[Task brief] Copy each line in the data below that contains the word "under".

Data excerpts section start

Formula; Symmetry; System; Method; Remark; Result; measured
Pb2Cs2Cl3IBr2; No. 25; -; MACE-MPA-0 (machine-learned potential); -; highest zone-centre vibration of the computed cell 227.2 cm⁻¹; -
KCl; No. 221; -; LDA; -; "lattice constant a 3.640 Å; density 2.566 g/cm³; mean distance to the nearest neighbour 3.152 Å; mean distance from K to its 8 nearest neighbours 3.152 Å"; KCl (cubic, Fm-3m): density = 1.98 g/cm³ (298 K)
AlSb(1 1 0); -; 17.4 Å film; SCAN; -; electron affinity 4.24 eV; electron affinity = 3.65 eV (single crystal, (110) face, photoelectric threshold minus gap)
Zn2Mg3O5; No. 166; N_O defect (site 3 of 3), 1 in 20; r²SCAN+D3(BJ); doubtful: it includes the strain energy of another functional's geometry; substitution energy 5.34 eV; -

Calculated properties

Na2SeS4 (space group Pnma) was studied in HSE06, where its calculated smallest direct gap equals 2.38 eV.

As measured, SrZnO2 (Pnma) has a band gap of 3.95 eV (nanostructure, optical absorption edge). SrZnO2 (space group Pnma) was studied in HSE06, where its calculated band gap Eg equals 3.89 eV.

K6ZnGa4Ge17Si12 (space group F-43m) was studied in r²SCAN, where its G-modulus equals 47 GPa and its Young's modulus equals 114 GPa.

Within r²SCAN, Na2AgPS4 (space group I-4) is found to have a net magnetic moment μ of 0.00 μB per atom.

The (02-21) facet of IrGaSi6 (space group R-3) was studied in r²SCAN, where its surface energy γ equals 1.19 J m⁻².

Within perturbation theory (r2SCAN), BiSbSe4 (space group Cm) (temperature: 600, bands: hse06, carriers: electrons, doping: 19) is found to have a clamped-ion permittivity ε∞ used for AMSET transport calculations of 14.8.

BeZnSn2As4 (space group I-4) was studied in r²SCAN, where its calculated band gap Eg equals 0.80 eV.

BaGe2TeSe4 (space group I4122) was studied in r2SCAN+rVV10, where its net magnetic moment μ equals 0.00 μB per atom.

When In2O3 (Ia-3) is measured, the band gap is 2.7 eV. bixbyite In2O3 (space group Ia-3) was studied in HSE06, where its calculated band gap Eg equals 2.60 eV.

Within r2SCAN, with independent particles, Cu3AsSe3S (space group Cm) is found to have an extinction coefficient κ of the film at a wavelength of 365 nm of 1.62 and a Re(ñ) of the film at 365 nm of 2.42.

When VN (NaCl type, Fm-3m) is measured, the shear modulus is 142 GPa. When VN (cubic, Fm-3m) is measured, the Young's modulus is 380 GPa (298 K). Within r²SCAN, WC-type VN is found to have a G-modulus of 279 GPa and a Young's modulus of 664 GPa.

Within r²SCAN, the (10-2) facet of SrPbLuTaO6 (space group P21) (remark: perhaps lowered by a distortion) is found to have a surface energy γ of 1.18 J m⁻².

Within r²SCAN, the (311) facet of BaSbO3 (space group Fm-3m) is found to have a surface energy γ of 0.35 J m⁻².

AgCuSc2Te4 (space group P3m1) (temperature: 900, bands: hse06, carriers: electrons, doping: 19) was studied in strained cells' stresses (r2SCAN), where its AMSET input longitudinal modulus equals 82 GPa.

c-Zr3N4 (space group I-43d) (carriers: holes) was studied in PBEsol, with HSE06's band energies, where its hole mobility along the highest-mobility axis (full matrix elements) equals 160 cm²/(V s), its hole mobility weighted by the density-of-states effective mass to the power 3/2 equals 210 cm²/(V s), its hole transport relaxation time τh equals 74 fs, its p-type Seebeck coefficient magnitude predicted by that model for 10¹⁸ carriers/cm³ equals 470 μV/K, its acoustic-phonon contribution to the hole resistivity, to the nearest 5% equals 15 % and its m*_DOS,h (HSE06 bands) equals 1.19 mₑ.

Within strained cells' levels (r2SCAN, without spin-orbit coupling), Ag2MgGeTe4 (space group Pc) is found to have a hole deformation potential of 1.8 eV.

Simulation summary

| Crystal | Symmetry | Case | lab value | Functional | Remark | top zone-centre optical mode [cm⁻¹] |
|---|---|---|---|---|---|---|
| SiHF3 | Cmc21 | at 4.5 GPa | - | r2SCAN+D3(BJ) | without LO-TO splitting | 2451 |
| K2ZnGeCl6 | R3, no. 146 | +3% equibiaxial strain in (10-10), other strain components zero | - | HSE | without LO-TO splitting | 343 |
| LaCoSi | I4_1md, no. 109 | - | - | r²SCAN | without LO-TO splitting | 310 |
| PbCl2 | P21/m | - | - | vdW-DF2 | without LO-TO splitting | 186 |
| Pb4SnTe5 | R-3m, no. 166 | -3% equibiaxial strain in (0001), other strain components zero | - | MACE-MPA-0 (machine-learned potential) | without LO-TO splitting | 147 |
| PbSnTe2 | R3m, no. 160 | under uniaxial strain of +1.2% in the [1-100] direction | unstrained Pb0.5Sn0.5Te (alloy, cubic rocksalt, Fm-3m): highest zone-centre phonon = 29.04 cm⁻¹ (5 K, inelastic neutron scattering) | HSE | without LO-TO splitting | 138 |
| KPd2P2 | I4/mmm, no. 139 | - | - | HSE | without LO-TO splitting | 291 |
| Mg2Zn3SSe4 | R3m | -0.8% biaxial strain in the (10-10) plane | - | PET-OMat-S (machine-learned potential) | without LO-TO splitting | 328 |
| BaCa2Ag | P4/mmm, no. 123 | - | - | HSE | without LO-TO splitting | 149 |
| yttrium zirconate | C2/m, no. 12 | - | - | GGA-PBEsol | without LO-TO splitting | 825 |
| MnPd7 | Fm-3m, no. 225 | - | - | MACE-MPA-0 (machine-learned potential) | not the ground state; without LO-TO splitting | 210 |
| platinum ditelluride | Pa-3, no. 205 | - | - | GGA-PBEsol | without LO-TO splitting | 160 |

First-principles data

BaCaRuAlO6 [F-43m, #216]; r2SCAN (remark: not the ground state; doubtful: the cell and its end members may not have kept one structure); energy relative to the composition-weighted average of Ba2RuAlO6 and Ca2RuAlO6 in their Fm-3m forms: 24.40 meV per atom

First-principles data

| Crystal | Symmetry | Method | Remark | Net magnetic moment [μB/atom] |
|---|---|---|---|---|
| TaTiN2 | P4/mmm, tetragonal | DFT-r2SCAN | - | 0.00 |
| CuTbGe | P63mc, hexagonal | DFT-r2SCAN | 4f moments left out | 0.00 |
| Cd2Cs2S3 | C2/m, monoclinic | HSE06+D3 | - | 0.00 |
| CsCl-type ZnY | - | r²SCAN+rVV10 | - | 0.00 |
| Fe4CoAl5 | P4/mmm | DFT-r2SCAN | - | 0.00 |
| PtZn24Ca7O32 | P1, triclinic | B3LYP | - | 0.00 |
| RhPt31S32 | Immm, orthorhombic | DFT-r2SCAN | - | 0.00 |
| zeta-Nb4C3 | - | DFT-r2SCAN | - | 0.00 |
| TaAc2LiO6 | P21/c, monoclinic | DFT-r2SCAN | - | 0.00 |
| Li2Ga2TeSe3 | C2 | DFT-r2SCAN | - | 0.00 |
| Au4La3Li4 | Immm, orthorhombic | DFT-r2SCAN | - | 0.00 |
| Lu3SbO7 | Cmcm, orthorhombic | DFT-r2SCAN | - | 0.00 |
| WLa2SrO7 | P21/c, monoclinic | r²SCAN+rVV10 | - | 0.00 |
| Mn6AlSi | C2/m | DFT-r2SCAN | the magnetic order is undecided | 0.00 |
| HfBeTe | P4/nmm, tetragonal | DFT-r2SCAN | - | 0.00 |
| ErAgGe | P-62m | DFT-r2SCAN | 4f moments left out | 0.00 |
| Mg26PbSe27 | Fm-3m, cubic | r²SCANh | - | 0.00 |
| HfBaN2 | P4/nmm, tetragonal | r²SCANh | - | 0.00 |
| Au2Ag2Pd | P-1, triclinic | DFT-r2SCAN | - | 0.00 |
| Be2GeSiP4 | I-4, tetragonal | r²SCANh | - | 0.00 |
| Tl3S4 | R-3m, rhombohedral | r²SCAN+rVV10 | - | 0.00 |
| Sn2GeSi | I-42d | r²SCAN+rVV10 | - | 0.00 |
| MoTiN2 | Pmmn, orthorhombic | DFT-r2SCAN | - | 0.00 |
| Ta3YC4 | Cmmm, orthorhombic | DFT-r2SCAN | - | 0.00 |
| PdBaGe2 | Pmmn, orthorhombic | r²SCAN+rVV10 | - | 0.00 |
| Mo2GaLiO8 | P-1, triclinic | r²SCAN+rVV10 | - | 0.00 |
| Ca5MnO6 | C2/m | r²SCANh | - | 0.00 |
| MoCaBaF7 | P21/c, monoclinic | r²SCAN+U | the magnetic order is undecided | 0.30 |
| NbHfN3 | Pnma, orthorhombic | DFT-HSE06 | - | 0.00 |
| Sc2CaO4 | Fd-3m, cubic | DFT-HSE06 | - | 0.00 |
| Sr3OTe2 | C2/c, monoclinic | DFT-r2SCAN | - | 0.00 |
| W3Ta | Immm, orthorhombic | DFT-r2SCAN | - | 0.00 |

orthorhombic ruthenium diboride / r²SCAN / calculated energy gap: 0.00 eV [observed: band gap 0 eV (orthorhombic layered, puckered boron honeycomb, metallic, no gap)]
gallium scandium nitride (GaScN2) (No. 156) / HSEsol / calculated energy gap: 3.44 eV
B2NP (P-4m2), +1.5% uniaxial strain along [001] / B3LYP / calculated energy gap: 2.30 eV
fcc Ca (Fm-3m), -3% biaxial strain in the (001) plane / DFT-LDA / calculated energy gap: 0.00 eV [observed: unstrained Ca (fcc, Fm-3m): band gap 0 eV (a metal, no gap)]
RbO3Br (No. 160), (0001) biaxial strain, ε = -1% / r²SCAN / calculated energy gap: 4.21 eV
zinc aluminate spinel, under 3 GPa / HSE06@PBE / calculated energy gap: 6.08 eV
indium triphosphide (InP3) (No. 166) / GGA-PBEsol / calculated energy gap: 0.00 eV
cesium tin arsenide (CsSnAs) (No. 186) / PBE0@PBE (remark: doubtful: the step to a band edge, which was taken from another method's bands, may not hold here) / calculated energy gap: 0.74 eV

Data excerpts section end

[Answer]
| PbSnTe2 | R3m, no. 160 | under uniaxial strain of +1.2% in the [1-100] direction | unstrained Pb0.5Sn0.5Te (alloy, cubic rocksalt, Fm-3m): highest zone-centre phonon = 29.04 cm⁻¹ (5 K, inelastic neutron scattering) | HSE | without LO-TO splitting | 138 |
zinc aluminate spinel, under 3 GPa / HSE06@PBE / calculated energy gap: 6.08 eV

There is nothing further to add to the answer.